The Actuary Civil War of 2016 that broke out this past summer between the Society of Actuaries and American Academy of Actuaries is emblematic of the challenge facing public sector pension funds in America today. There is considerable consensus that public plans are grossly underfunded. According to their own actuarial reports, the largest pension plans run by the 50 states had a cumulative overfunded position in 2001 that collapsed into roughly $1 trillion in unfunded liabilities by 2014. There is profoundly less consensus on what factors have caused this underfunding to emerge and whether actuarial valuations are accurately reflecting the true health (or lack thereof) of American pension plans.

Consider that at the heart of the Actuary Civil War is a disagreement over discount rate policy. Historically public sector pension funds have used their assumed rate of return on assets to discount accrued liabilities. This flies in the face of how financial economics understands risk, which would suggest calculating the value of accrued pension liabilities should be relative to the risk of liabilities, not the risk of the plan assets.
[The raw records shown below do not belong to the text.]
## BaSn2S3 (C2/c, #15)
ML-r²SCAN+rVV10 results
bulk modulus: 32.1 GPa

## NbNi3/ZnO (000-1) interface
ML-r²SCAN results
interface energy: 0.56 J/m²

## HfRuTe (F-43m, #216)
ML-r²SCAN+rVV10 results
formation energy: -0.71 eV per atom

## K (110)/baddeleyite-structured HfO2 (001) stack
ML-r²SCAN+rVV10 with HSE06 band edges results
electron barrier: 0.80 eV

ML-r2SCAN+rVV10 with HSE06 band edges predicts that an InSe(0001) [R3m]/SrMnO3(100) [Pm-3m] heterostructure has a ΔEv (InSe relative to SrMnO3) of 1.1 eV. ML-r2SCAN+rVV10 with HSE06 band edges predicts that a ZnS(110) [F-43m]/Ca2ZnN2(110) [I4/mmm] heterostructure has a ΔEv (ZnS relative to Ca2ZnN2) of -0.5 eV. ML-r2SCAN+rVV10 with HSE06 band edges predicts that a Sc2O3(100) [Ia-3]/P2O5(100) [Pnma] heterostructure has a ΔEv (Sc2O3 relative to P2O5) of 3.3 eV. ML-r2SCAN+rVV10 with HSE06 band edges gives I-42d MgGeAs2(100) on Fm-3m ZrO2(111) a ΔEv (MgGeAs2 relative to ZrO2) of 3.4 eV.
Estimates, from a fitted model

Table. ML-estimated Debye temperature [K].
Ca0.31Sr0.69Pd3P 231
Nd24BO39 366
CaAl 373
SiPPt 427
Co19Cr19Cd9Ir19Ni34 364
Sc2Mo 311
Au5BIn 145
ZrPd2Ge 225
ScFe6Sn6 356
Hf0.98Zr0.02N0.97O0.01 431
Cd0.46Mg0.04Sb2.25Ag0.25S4 208
Sr3BS7 264
CoPt2 298
Cs0.3Li0.7F 312
In3GdO6 397
Ta2P 351
TbTiNbNi 250
Au0.98Ge0.02 155
SrAgO 273
LiGe3 320
Au0.5Ge0.5Te2 170
RhCuP 305
LaNi9Ge4 343
YPd2As2 264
Machine-learning estimates for materials that may not exist (not calculations)

Calculations on Ga_{Al} in Al4Sb3P (P-43m) with ML-r2SCAN+rVV10 with HSE06 band edges (remark: further charges may be stable) yield a (0/1-) thermodynamic transition level above the valence band edge of 1.66 eV.
With ML-r2SCAN with HSE06 band edges, we obtain for O_{S} in wurtz-stannite CdAg2GeS4 (at the allowed chemical potentials that minimize its formation energy) (remark: further charges may be stable) a defect formation energy E^f for a mid-gap Fermi level of 0.64 eV.
With ML-DFT-HSE06, we obtain for the (130) surface of Li2SiP2 (Ibam) (from the bulk band edges) a VBM depth below vacuum of 4.36 eV.
With ML-DFT-r2SCAN, we obtain for Sr3La3In8Si2 (Pca21) an estimated bandgap of 0.00 eV.
Calculations on Pt3La in contact with SiO2 with ML-DFT-r2SCAN (remark: a learned potential made the glass; this method failed a lab check) yield an EWF of 3.74 eV.
With ML-HSE06 on a learned potential's paths, we obtain for vacancy-mediated iron self-diffusion in Ti6Fe2O15 (Pmm2) (ion charge: 2, path: the easiest) a diffusion energy barrier of 1.57 eV.
With ML-DFT-r2SCAN, we obtain for PdAu3 (P4/nmm) a ΔE_f of -0.06 eV atom⁻¹.
Calculations on a-Hf30.1Nb6.6O36N27.2 with ML-r2SCAN+rVV10 (remark: a learned potential made the glass) yield an E_form of -2.70 eV atom⁻¹.
With ML-RPBE, we obtain for an AlPt4Sr2Si3(104) slab (P-4m2) a DFT (RPBE) adsorption energy for Cl* of -1.73 eV.
Calculations on a-Si23.8Na11.3Ti3.9O61 with ML-DFT-r2SCAN (remark: a learned potential made the glass) yield a static relative permittivity of 6.05.
With ML-r2SCAN+rVV10, we obtain for Ba3GeSe5 (I4/mcm) (at 300 K) an isotope-pure lattice thermal conductivity (LTC) of 0.59 W m-1 K-1.
With ML-DFT-r2SCAN, we obtain for ErBi on AlGaN2(10-10) a specific interface energy γ_i of 0.42 J m-2.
{"compound": "In0.625Ga0.375P/GaAs0.9375P0.0625 on InP(001)", "method": "ML-HSE06 + SOC", "remark": "this method failed a lab check", "conduction band offset ΔEc (positive if lower in In₀.₆₂₅Ga₀.₃₇₅P) [eV]": -0.2}
{"compound": "ZrTe₃(001)/LaP(100) interface", "method": "ML-r2SCAN+rVV10 with HSE06 band edges", "remark": "this method failed a lab check", "n-SBH [eV]": 0.1}
{"compound": "crystalline AuNb electrode on amorphous Al₂O₃", "method": "ML-r2SCAN", "remark": "a learned potential made the glass", "unrelaxed work of separation [J/m²]": 2.2}
{"compound": "Fm-3m ScSb(100) on Pmc21 AlGaN2(110) [wurtzite (10-10)], fit 2", "method": "ML-r2SCAN+rVV10 with HSE06 band edges", "remark": "this method failed a lab check", "n-SBH [eV]": 1.7}
{"compound": "Te impurity in Rh at T = 600 K", "method": "ML-r2SCAN", "grain-boundary segregation free energy ΔG_seg [eV]": -0.9}
{"compound": "orthorhombic Pr₂SrO₄", "space_group": "Pnma, #62", "method": "ML-GW (G0W0 from r2SCAN)", "remark": "4f levels left out", "estimated Eg [eV]": 5.4}
{"compound": "WC(10-10)/Ca₂PI(10-11) interface", "method": "ML-r2SCAN+rVV10 with HSE06 band edges", "remark": "this method failed a lab check", "n-SBH [eV]": 1.6}
{"compound": "KC6HO4F2·2H2O", "space_group": "P21/c", "method": "ML-r2SCAN+rVV10", "estimated Eg [eV]": 2.8}
{"compound": "amorphous Zn38Ge29W25Ga8 oxide", "method": "ML-r2SCAN", "remark": "a learned potential made the glass", "total dielectric constant (electronic + ionic)": 10}
{"compound": "monoclinic NpSc₂K₂S₆", "space_group": "C2/m, #12", "system": "temperature: 300", "method": "ML-r2SCAN+rVV10", "mean κ_lat at 300 K with no phonon–isotope scattering (r2SCAN phonon BTE) [W/(m·K)]": 3.2}
{"compound": "rhombohedral CrCd₂BiO₆", "space_group": "R3, #146", "system": "at a temperature of 300 K", "method": "ML-r2SCAN+U", "isotopically pure lattice thermal conductivity [W/(m·K)]": 4}
{"compound": "monoclinic ZrPrCl₇", "space_group": "P2₁/c, #14", "method": "ML-r2SCAN+rVV10", "modulus of rigidity [GPa]": 11}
# Surrogate-model predictions

- praseodymium indate (space group Pnma, orthorhombic): ML-DD-r²SCANH with spin-orbit coupling (remark: 4f levels left out) estimated energy gap 5.09 eV
- Ag6Bi3Si (space group R-3m, rhombohedral): ML-HSE estimated energy gap 0.00 eV
- Sr2Pd3AlSn4 (space group R-3m): ML-HSE estimated energy gap 0.00 eV
- C31Si33 (space group Pm, monoclinic): ML-DD-r²SCANH estimated energy gap 2.40 eV
- Br6CuHgNa2 (space group C2/m, monoclinic): ML-HSE estimated energy gap 2.29 eV
- rubidium dimolybdate (space group P-1, triclinic): ML-HSE estimated energy gap 5.19 eV
- O4SbY (space group R3m, rhombohedral): ML-HSE estimated energy gap 3.81 eV
- B6NaSi (space group Imma, orthorhombic): ML-HSE estimated energy gap 2.69 eV
- Cu2F6Hg (space group Pnnm, orthorhombic): ML-HSE estimated energy gap 4.10 eV
- Rb2Na2P4O12·2H2O (space group P-1, triclinic): ML-HSE estimated energy gap 7.19 eV
- Co2O8P2 (space group Imm2, orthorhombic): ML-DD-RSH-CAM estimated energy gap 4.71 eV
- C4ScTaW2 (space group Pmmn, orthorhombic): ML-HSE estimated energy gap 0.00 eV
- MnGaCr2Te6 (space group R3): ML-HSE estimated energy gap 0.00 eV
- KZnSeF (space group P63mc): ML-HSE estimated energy gap 3.17 eV
- barium platinate (space group P63cm, hexagonal): ML-HSE estimated energy gap 3.70 eV
- AgF6IrRb (space group P-4, tetragonal): ML-HSE estimated energy gap 2.04 eV
- V2Pt3Se2S6 (space group C2/m): ML-DD-RSH-CAM with spin-orbit coupling estimated energy gap 1.18 eV
- AlIrLa3Te7 (space group P63, hexagonal): ML-HSE estimated energy gap 0.09 eV
- ordered NiSe0.5S0.5 (space group Cmm2, orthorhombic): ML-HSE estimated energy gap 0.00 eV
- CdCs2O2 (space group I4/mmm, tetragonal): ML-G0W0 with spin-orbit coupling estimated energy gap 3.93 eV
- BaCuSe3Y (space group R-3, rhombohedral): ML-GW (G₀W₀@HSE06) estimated energy gap 2.25 eV
- P2S6TlY (space group P-1, triclinic): ML-HSE estimated energy gap 3.02 eV
- CoO12Ta6 (space group R-3, rhombohedral): ML-HSE estimated energy gap 0.15 eV
- As2Cs4O7 (space group I-42d, tetragonal): ML-HSE estimated energy gap 5.37 eV
- Co4Ga6O18Se8Zn11 (space group P3m1, trigonal): ML-HSE estimated energy gap 1.25 eV
- GaRb2Sn4Th (space group Cc, monoclinic): ML-HSE estimated energy gap 0.68 eV
- As5Ba4HfKTe2Y2 (space group R3c, rhombohedral): ML-HSE estimated energy gap 1.12 eV
- C16H11BrN2O3 (space group P-1, triclinic): ML-HSE estimated energy gap 3.00 eV
- LiErTa6P4O27 (space group R3): ML-HSE (remark: 4f levels left out) estimated energy gap 5.02 eV
- Ca2OS (space group P63/mmc, hexagonal): ML-evGW0 estimated energy gap 5.12 eV
- ordered Hg0.25Cd0.75S (space group P-43m, cubic): ML-G0W0 with spin-orbit coupling estimated energy gap 1.78 eV
- BeSnTe4Tl2 (space group I-42m, tetragonal): ML-HSE estimated energy gap 0.66 eV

Compound  Symmetry  System  Functional  Remark  ε(−1/0) − Ev [eV]
BaP₃  #12  silicon at the phosphorus position  ML-DD-RSH-CAM  further charges may be stable  0.4
Ag₂BeSiTe₄  #82  tellurium-on-silicon antisite defect  ML-r²SCAN with HSE06 band edges  further charges may be stable  1.2
InS  R3m  O on S's site  ML-r²SCAN+rVV10 with HSE06 band edges  further charges may be stable  1.9
LaAsO4  Cmcm  Mg on La's site  ML-r²SCAN with HSE06 band edges  further charges may be stable  1.6
scandium carbodiimide  #167  palladium at the scandium position  ML-HSE06  further charges may be stable  1.5
K₃Al₂As₃  #11  magnesium at the aluminum position  ML-HSE06  further charges may be stable  0.3
CuInTe2  Pmc21  Cu vacancy  ML-r²SCAN with HSE06 band edges  further charges may be stable  0.0
CuAtRu₃S₆  #58  phosphorus at the sulfur position  ML-r²SCAN with HSE06 band edges  further charges may be stable  0.1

Neural-network predictions for known or invented materials (not simulated directly)

Within ML-r2SCAN, melt-quenched amorphous Sb-S-Se (35 at.% S and 25 at.% Se, balance Sb) (remark: a learned potential made the glass) is found to have a static dielectric constant of 25.
A (001)-oriented surface of Mo2Ti2Sr3HO11 (C2/m, #12) (from the bulk band edges) was studied in ML-r2SCAN+U, where its ionization energy equals 3.6 eV.
GaSe monolayer/HfSiS was studied in ML-r2SCAN+rVV10 with HSE06 band edges (remark: this method failed a lab check), where its electron barrier equals 1.4 eV.
Ag3Ni2Cu6V9Mn10 (P-31m, #162) was studied in ML-r2SCAN, where its plasma frequency equals 2.4 eV.
Within an ML model of a learned potential, melt-quenched amorphous Te-Si (24 at.% Si, balance Te) is found to have a density of 4.6 g/cm³.
Within ML-r2SCAN0, Cd2SiSeO6 (Cm, #8) is found to have a static dielectric constant of 9.
CuZn2GaTe4 (I-42m) was studied in ML-HSEsol (remark: without LO-TO splitting), where its highest zone-center phonon equals 213 cm⁻¹.
A (010)-oriented surface of Zn2Mg2Te3Se (Cm, #8) was studied in ML-r2SCAN+rVV10, where its ionization energy equals 5.9 eV.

The debate is important because if public plans were to use market based liability values, total unfunded liabilities for the biggest state plans combined would likely be closer to $3 trillion or $5 trillion.

But there is a puzzle here: from the financial economics view of the world, pension funds explicitly choosing inappropriate discount rates have tacitly been underfunding their pension obligations for years by underreporting unfunded liabilities. Excessively high discount rates are therefore a proximate cause of at least part of the nation’s unfunded liability growth problem. Thus, we could argue that low funded ratios for public sector pension plans are in part caused by inappropriate discount rate policies.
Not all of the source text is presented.